Two test satellites were launched by the Japanese Aerospace Exploration Agency (JAXA) aboard a Ukrainian Dnepr rocket Aug. 24.

The rocket was carrying both the Optical Inter-orbit Communications Engineering Test Satellite (OICETS) and the Innovative Technology Demonstration Experiment Satellite (INDEX) when it took off from the Baikonur Cosmodrome in Kazakhstan.

The holding mechanism of the Laser Utilizing Communications Equipment on OICETS was released successfully Aug. 25, and JAXA reported that the satellite reached its intended orbit and is functioning normally, completing its scheduled critical phase.
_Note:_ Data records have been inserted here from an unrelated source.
Mg -4.198 4.197 12.601
O -2.129 4.217 12.609
Mg -2.119 6.296 12.595
O -6.364 2.146 14.71
Mg -4.242 2.22 14.704
O -4.227 4.205 14.71

A periodic cell (Mg39O39Pt, charge +5, atomic moments summing to 0.9 μB), relaxed in r2SCAN:
79
Lattice="-6.306 4.204 6.306 -6.306 -6.306 4.204 6.306 4.204 6.306" pbc="T T T"
Mg -1.972 -0.121 2.014
O -2.096 -2.113 2.085
O 0.039 -0.011 2.074
Mg -4.204 -4.268 4.174
O -4.231 -2.304 4.189
Mg -2.058 -2.232 4.184
Mg -4.813 -0.581 4.174
O -1.788 -0.287 4.183
Mg 0.159 -0.027 4.19
Pt -3.144 1.055 4.176
O 0.237 2.124 4.174
Mg 2.189 2.096 4.168
Mg -1.493 2.68 4.178
O -4.066 0.146 5.832
O -2.241 1.976 5.838
Mg -6.152 -4.268 6.282
O -4.154 -4.251 6.271
Mg -4.144 -2.239 6.265
O -6.305 -2.101 6.277
O -2.097 -2.112 6.267
Mg -1.966 -0.101 6.335
O 0.037 0.043 6.291
Mg -6.457 0.066 6.273
O -6.342 2.115 6.276
Mg 0.159 2.097 6.303
Mg -4.331 2.226 6.337
O 2.144 2.173 6.342
O -8.543 -4.348 6.72
O -4.137 -2.002 8.31
Mg -6.108 -1.9 8.336
O -6.215 0.059 8.321
O -2.116 0.057 8.334
O -4.167 2.086 8.343
O -2.141 4.136 8.316
Mg -2.091 -2.095 8.361
O -8.378 -1.899 8.366
Mg 0.001 0 8.383
Mg -8.405 0.065 8.381
Mg 2.137 1.988 8.398
Mg -6.281 2.101 8.409
O -0.007 2.138 8.406
Mg -4.183 4.191 8.378
Mg -0.156 4.211 8.354
Mg -4.164 0.064 8.457
Mg -2.125 2.105 8.486
O 2.244 4.332 8.823
Mg -4.179 -2.102 10.375
Mg -2.14 -0.061 10.402
O -10.514 -2.089 10.47
O -6.296 -2.136 10.455
O -2.137 -2.084 10.518
Mg -0.023 -2.099 10.452
Mg -8.44 -1.986 10.464
O -4.188 -0.054 10.526
O -0.088 -0.056 10.54
O -8.378 -0.008 10.476
Mg -6.304 0.003 10.478
Mg -0.196 1.903 10.525
O -6.242 2.054 10.49
Mg -4.212 2.098 10.5
O -4.167 4.184 10.49
Mg -2.186 4.213 10.489
O -0.234 4.185 10.483
O -2.137 6.329 10.473
Mg -0.156 6.336 10.467
O 1.792 6.592 10.475
O -2.167 2.005 10.551
Mg -4.336 0.104 12.525
Mg -8.411 -0.016 12.569
O -6.339 -0.041 12.57
Mg -6.304 2.103 12.583
O -4.206 2.114 12.594
Mg -2.16 2.241 12.596
Mg -4.198 4.222 12.598
O -2.15 4.254 12.59
Mg -2.12 6.321 12.584
O -6.367 2.152 14.677
Mg -4.244 2.233 14.677
O -4.231 4.214 14.691

A periodic cell (Mg39O39Pt, charge +4), relaxed in r2SCAN:
79
Lattice="-6.306 4.204 6.306 -6.306 -6.306 4.204 6.306 4.204 6.306" pbc="T T T"
O -2.041 -2.11 2.107
Mg -2.031 0.035 2.08
O 0.016 0.042 2.098
Mg -2.069 2.095 4.134
Mg -4.282 -4.173 4.185
O -4.184 -2.064 4.177
Mg -2.114 -1.994 4.179
O -2.046 0.038 4.191
Mg -4.093 0.066 4.25
Mg 0.025 0.105 4.188
O -4.186 2.145 4.186
O 0.002 2.171 4.225
Mg 2.052 2.133 4.261
Mg -2.355 3.993 6.016
Mg -6.308 0.051 6.22
Mg -6.31 -4.166 6.292
O -4.267 -4.129 6.285
O -6.308 -2.032 6.289
Mg -4.283 -1.973 6.277
O -2.093 -1.973 6.282
O 0.027 0.023 6.283
O -4.207 0.052 6.287
Mg -2.068 0.057 6.296
Mg 0.021 2.047 6.307
O -6.303 2.131 6.289
Mg -4.243 2.1 6.306
O -2.081 2.111 6.279
O 2.115 2.147 6.317
O -8.383 -2.063 8.346
Mg -6.283 -2.102 8.33
Mg -8.409 0.018 8.318
Mg -4.12 0.044 8.331
Mg -6.286 2.197 8.331
O -4.192 -2.056 8.405
O -6.271 0.033 8.401
O -2.076 0.047 8.406
Mg 0.027 0.022 8.395
Mg 2.229 2.03 8.386
O -4.224 2.108 8.397
Mg -2.103 2.096 8.41
O 0.047 2.072 8.387
Mg -4.25 4.231 8.407
O 2.254 4.242 8.394
Mg -2.067 -1.986 8.463
O -2.25 4.11 8.469
Mg 0.444 3.888 8.652
Pt -6.18 0.137 10.402
O -10.543 -2.066 10.476
Mg -4.096 -2.108 10.495
O -2.07 -2.055 10.502
Mg 0.007 -2.058 10.488
Mg -2.014 0.046 10.502
O 0.013 0.031 10.493
O -4.177 0.054 10.468
O -6.266 2.139 10.468
O -2.073 2.125 10.501
Mg -0.005 2.079 10.541
Mg -4.115 2.215 10.482
Mg -2.107 4.234 10.51
O -4.213 4.264 10.511
O 0.035 4.262 10.475
O -2.086 6.366 10.499
O -6.269 -1.98 10.561
O -8.295 0.019 10.556
Mg 0.024 6.363 10.554
Mg -7.44 -1.144 11.812
O -6.222 0.091 12.511
O -2.07 0.044 12.58
Mg -4.096 0.058 12.635
O -4.196 2.132 12.566
Mg -2.088 2.146 12.576
Mg -6.277 2.212 12.625
Mg -4.182 4.232 12.589
O -2.075 4.25 12.582
Mg -2.074 6.341 12.595
Mg -8.748 0.415 12.86
Mg -4.245 2.139 14.633
O -6.304 2.127 14.676
O -4.155 4.206 14.717

A periodic cell (Mg39O39Pt, charge +3, atomic moments summing to 0.9 μB), relaxed in r2SCAN:
79
Lattice="-6.306 4.204 6.306 -6.306 -6.306 4.204 6.306 4.204 6.306" pbc="T T T"
Mg -2.203 0.028 2.039
O -2.106 -2.071 2.119
O -0.013 -0.003 2.212
Mg -4.232 -4.244 4.112
Mg -0.541 -0.514 4.069
Mg -2.269 -2.26 4.22
O -4.245 -2.178 4.243
Mg -4.261 0.009 4.188
O -2.295 -0.014 4.191
Pt 1.061 1.062 4.191
O -4.228 2.135 4.195
Mg -2.239 2.156 4.189
O -0.326 2.429 4.189
Mg 2.667 2.647 4.313
O 0.141 0.15 5.877
O 2.138 2.135 6.169
Mg -6.428 -4.102 6.278
O -6.291 -2.066 6.293
O -2.089 -2.091 6.292
Mg -4.243 -1.985 6.315
Mg -6.288 0.02 6.294
O -4.229 0.044 6.295
Mg -2.208 0.067 6.275
Mg -4.208 2.124 6.297
O -2.136 2.122 6.304
O -6.267 2.152 6.322
Mg -0.098 2.243 6.309
O -4.316 -4.325 6.708
O -2.003 0.058 8.338
O -8.471 -2.023 8.396
Mg -6.343 -1.963 8.386
O -4.159 -1.911 8.391
Mg -1.906 -1.913 8.362
Mg -8.405 0.018 8.394
O -6.32 0.027 8.398
Mg -4.188 0.063 8.392
Mg -6.27 2.025 8.377
O -4.192 2.084 8.397
Mg -2.068 2.112 8.408
O 0.037 2.097 8.351
Mg 2.095 2.118 8.393
Mg -4.08 4.091 8.376
O -2.043 4.208 8.384
Mg 0.029 4.21 8.391
O 2.088 4.186 8.363
Mg 0.052 0.065 8.472
Mg -12.583 -2.087 10.501
O -10.526 -2.071 10.54
Mg -8.422 -2.088 10.484
O -6.3 -2.054 10.495
O -2.08 -2.099 10.462
Mg -4.223 -1.994 10.515
Mg -6.298 -0.033 10.498
O -4.167 0.003 10.491
Mg -2.082 0.017 10.498
O 0.032 -0.018 10.546
O -6.326 1.941 10.501
Mg -4.14 1.992 10.507
O -2.013 2.055 10.495
Mg 0.018 2.106 10.511
O -3.851 3.906 10.498
Mg -1.939 4.181 10.5
O 0.049 4.201 10.493
Mg 0.082 6.327 10.497
O -1.886 6.352 10.496
O -8.483 -0.031 10.553
Mg -8.277 -0.044 12.617
O -6.257 -0.014 12.594
Mg -4.198 0.013 12.597
O -2.139 -0.01 12.586
Mg -6.238 2.017 12.576
O -4.189 2.096 12.6
Mg -2.087 2.117 12.598
Mg -4.057 4.131 12.614
O -2.041 4.245 12.613
Mg -1.977 6.31 12.646
Mg -4.199 2.129 14.687
O -6.241 2.205 14.65
O -4.213 4.253 14.651

A periodic cell (Mg39O39Pt, charge +3, atomic moments summing to 1 μB), relaxed in r2SCAN:
79
Lattice="-6.306 4.204 6.306 -6.306 -6.306 4.204 6.306 4.204 6.306" pbc="T T T"
O 0.09 -0.032 2.018
O -2.061 -2.1 2.095
Mg -2.152 -0.017 2.058
Mg 1.002 1.101 3.218
Mg -4.193 -4.212 4.073
O -4.188 2.079 4.127
Mg -2.149 -2.183 4.161
O -4.203 -2.131 4.166
Mg -4.201 -0.01 4.153
O -2.116 -0.027 4.163
Mg -2.124 2.103 4.151
O -0.058 2.155 4.208
Mg -0.247 -0.313 4.493
Mg 2.425 2.327 4.493
Mg -6.56 -3.946 5.951
O -4.175 -4.295 6.211
O -6.287 -2.076 6.232
Mg -4.187 -2.057 6.239
Mg -4.195 2.052 6.169
O -2.099 -2.124 6.256
Mg -6.285 0 6.256
O -4.197 -0.008 6.265
Mg -2.152 0.006 6.32
O -0.024 -0.018 6.343
O -6.262 2.1 6.289
O -2.115 2.106 6.269
Mg -0.001 2.111 6.297
O 2.134 2.131 6.352
Pt -4.041 4.037 8.186
O -8.385 -2.105 8.318
Mg -6.295 -2.086 8.355
O -4.168 -2.111 8.351
Mg -2.025 -2.066 8.351
Mg -4.207 -0.063 8.364
Mg -8.392 -0.016 8.364
O -6.284 -0.015 8.362
O -2.112 -0.016 8.366
Mg 0.017 -0.009 8.358
Mg -6.308 2.031 8.377
O -4.157 2.034 8.363
Mg -2.023 2.029 8.363
O 0.019 2.106 8.36
Mg 2.121 2.099 8.38
O -2.036 4.16 8.358
Mg 0.068 4.198 8.354
O 2.115 4.197 8.377
O -10.511 -2.103 10.255
Mg -8.35 -2.117 10.368
Mg -2.159 -0.014 10.404
O -0.006 -0.002 10.392
Mg 0.021 2.165 10.4
O -6.284 -2.11 10.462
Mg -4.201 -2.06 10.531
O -2.084 -2.116 10.469
O -8.411 -0.043 10.472
Mg -6.295 -0.033 10.466
O -4.202 -0.006 10.455
O -6.295 2.033 10.482
Mg -4.189 2.068 10.516
O -2.103 2.114 10.46
Mg -2.059 4.201 10.522
O 0.009 4.204 10.451
O -2.025 6.298 10.469
Mg 0.038 6.277 10.47
O -4.243 4.258 10.641
O -2.125 -0.014 12.533
Mg -8.34 0.006 12.556
O -6.295 -0.035 12.567
Mg -4.202 -0.014 12.567
Mg -6.288 2.013 12.638
O -4.206 2.099 12.559
Mg -2.14 2.162 12.564
O -2.083 4.223 12.584
Mg -4.195 4.219 12.653
Mg -2.01 6.297 12.658
Mg -4.184 2.084 14.585
O -6.288 2.08 14.66
O -4.187 4.206 14.662
Mg -6.307 2.08 16.695

A periodic cell (Mg39O39Pt, charge +1, atomic moments summing to 0.9 μB), relaxed in r2SCAN:
79
Lattice="-6.306 4.204 6.306 -6.306 -6.306 4.204 6.306 4.204 6.306" pbc="T T T"
O -2.109 -2.139 2.091
Mg -2.045 -0.085 2.087
O 0.037 -0.014 2.085
Mg -4.703 -0.484 4.054
Mg -4.224 -4.245 4.206
O -4.234 -2.261 4.203
Mg -2.062 -2.224 4.209
O -1.756 -0.333 4.201
Mg 0.134 -0.039 4.206
Pt -3.148 1.054 4.181
O 0.172 2.126 4.204
Mg 2.151 2.108 4.202
Mg -1.601 2.584 4.382
O -4.23 -0.014 6.223
Mg -6.262 -4.244 6.305
O -4.193 -4.214 6.304
O -6.309 -2.107 6.302
Mg -4.179 -2.143 6.303
O -2.108 -2.127 6.311
Mg -6.36 0.03 6.302
Mg -2.026 -0.043 6.314
O 0.039 0.012 6.321
O -6.351 2.107 6.314
O 2.118 2.089 6.302
Mg -4.266 2.173 6.307
Mg 2.105 4.19 6.306
O 4.186 4.194 6.328
Mg 0.082 2.088 6.373
O -1.999 2.196 6.357
Mg -0.086 4.207 8.341
O -4.167 -2.061 8.392
Mg -2.118 -2.08 8.405
O -8.385 -1.95 8.405
Mg -6.154 -1.953 8.38
Mg -8.397 0.033 8.4
O -6.264 0.033 8.384
Mg -4.171 0.038 8.396
O -2.116 0.02 8.39
Mg -0.023 -0.004 8.41
Mg 2.112 2.026 8.362
Mg -6.294 2.098 8.416
O -4.193 2.104 8.378
Mg -2.113 2.107 8.403
O 1.989 4.101 8.357
Mg -4.196 4.203 8.401
O -2.125 4.21 8.409
O -0.008 2.093 8.453
O -10.509 -2.075 10.513
O -6.307 -2.103 10.457
Mg -0.017 -2.107 10.494
O -8.402 -0.015 10.509
Mg -6.293 -0.005 10.5
O -4.199 -0.028 10.519
Mg -2.142 -0.046 10.513
O -0.049 -0.041 10.527
Mg -0.156 1.947 10.528
O -6.23 2.033 10.507
Mg -4.195 2.074 10.506
O -2.145 2.053 10.519
O -4.174 4.185 10.501
Mg -2.157 4.19 10.506
O -0.176 4.172 10.505
O -2.139 6.317 10.512
Mg -0.141 6.337 10.501
O 1.749 6.632 10.502
Mg -8.427 -2.03 10.558
Mg -8.424 0 12.614
O -6.353 -0.02 12.589
Mg -4.293 0.038 12.59
Mg -6.311 2.099 12.609
O -4.206 2.119 12.6
Mg -2.134 2.132 12.611
Mg -4.195 4.196 12.604
O -2.12 4.206 12.608
Mg -2.118 6.298 12.611
O -2.085 0.003 12.681
O -6.389 2.163 14.71
Mg -4.251 2.217 14.703
O -4.218 4.212 14.709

The satellite’s onboard equipment functions will be verified for approximately three months, until November.

OICETS, which JAXA has renamed Kirari following its custom of assigning new names to satellites once they are launched, is designed to test communication links between its orbit and the geostationary orbit location of the European Space Agency’s Artemis satellite.

The satellite had been scheduled to launch earlier, but Artemis was deposited in the wrong orbit during a July 2001 launch and did not reach the correct geostationary orbit until January 2003.

INDEX, now renamed Reimei, is intended to try out various new satellite technologies. The satellite has successfully completed its scheduled critical phase and its first sequence, JAXA officials said Aug. 25.

The vehicle from which the satellites were launched is a converted liquid-fueled SS-18 intercontinental ballistic missile, developed by the Soviet Union and marketed by Moscow-based Kosmotras. This was the fifth launch to use the converted missile design.